A sweeping two-month crackdown on online content is coming in China, aiming to restrict posts expressing views from hostility and conflict to “world-weariness,” Beijing’s top internet regulator announced on Monday….
The CAC said that it would target posts that include rumors about China’s economy—which has struggled this year—as well as fabricated information and “sensational conspiracy theories.”…
Officials in Xinjiang last year banned ethnic Uyghurs from using social media apps. Censors tightened restrictions on posts by Tibetans ahead of the Dalai Lama’s birthday last year. Pro-democracy activists in Hong Kong say scrutiny of social media and police action based on social posts have intensified since the Article 23 national security law went into effect.
The Register reports that the purpose of the crackdown will be to “quash netizens who ‘maliciously incite negative emotions.’… Some of the material Beijing wants to root out—such as content that incites violence—would likely fall foul of content moderators in many nations. However, China also wants to stop ‘excessively exaggerating negative and pessimistic sentiment’ through content that includes themes such as ‘hard work is useless’ and ‘studying is useless.’ ”
A gender transition
Don’t be too gloomy, but don’t be too gay either.
CCP censorship of gay themes in entertainment has not been comprehensive. But portrayals of homosexuality is one of the things the censors are on the lookout for. And it seems that they’ve found a new ally in artificial intelligence.
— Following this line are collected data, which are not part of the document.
First-principles data

Q: What does HSE06 hybrid DFT give for Al4B4NiOs in P4/m, tetragonal (remark: doubtful: it includes the strain energy of another functional's geometry)?
A: The mixing energy relative to NiAl2B2 and OsAl2B2 in the P4/mbm structure is -1.715 meV atom⁻¹.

Q: What does SevenNet-0 (machine-learned potential) give for SrAl₂ (#74)?
A: The V/N is 25.2 A^3/atom.

Task: estimate the OFR2 result for CrMn₂Pd (#225) (remark: doubtful).
Answer: theoretical energy gap 0.00 eV

Q: What does PBEsol give for RhP2 (P21/c) (on the lattice of AgP2)?
A: The density of states within about 0.4 eV of the Fermi energy is 0.641 states/eV per atom.

Task: estimate the PET-MAD-S 1.6 (machine-learned potential) result for Ta₂MoLi (#123).
Answer: shear modulus (VRH average) 55.67 GPa, E_Hill 148.0 GPa, elastic stiffness coefficient c11 237.2 GPa, elastic stiffness coefficient c12 144.6 GPa, elastic stiffness coefficient c13 91.34 GPa and elastic stiffness coefficient c33 192.9 GPa

Task: estimate the r2SCAN+rVV10 result for ZrNbSe4 (P2/m).
Answer: density of states within about 0.4 eV of the Fermi energy 0.442 states/eV per atom

Task: estimate the r2SCAN result for Cu₆As₂O₆SeS (#146) (remark: without LO-TO splitting).
Answer: top zone-centre optical mode 1065 cm⁻¹

Q: What does HSE06 give for Ta₂Pb₂CGe₃ (#25)?
A: The theoretical energy gap is 0.00 eV.

Task: estimate the PBEsol result for PbGeP₂ (#122).
Answer: density of states within about 0.4 eV of the Fermi energy 0.113 states/eV per atom and Γ-point frequency of the computational cell's topmost phonon branch 372.9 cm⁻¹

AI maul-bots have advanced to the point of being able to plausibly impose changes in the sexual orientation, or rather, the sex, of characters in film. Doing so while retaining even funhouse-mirror resemblance to the original production would be impossible (I hope) if the main character were gay and everything in the story were about being gay. In the present instance, though, we seem to be talking about one minute of screen time. In “what is being seen as a new frontier in censorship, the Chinese version of Hollywood stars Dave Franco and Alison Brie’s thriller ‘Together’ has altered the gender of a gay character, turning a same-sex relationship into a heterosexual one,” Hindustan Times reports.
The face of one of the men in a gay relationship was replaced during that minute with the face of a woman. Four people who saw the movie in China told Bloomberg News that they didn’t notice anything ganging agley during the altered scene, which as far as they knew was depicting a heterosexual couple.
The Chinese distributor thought to have inflicted the airbrushing has not replied to press inquiries. It has, however, called a halt to distribution for now in order to implement “changes in the film’s distribution plan”—apparently in response to online criticism of the censorship.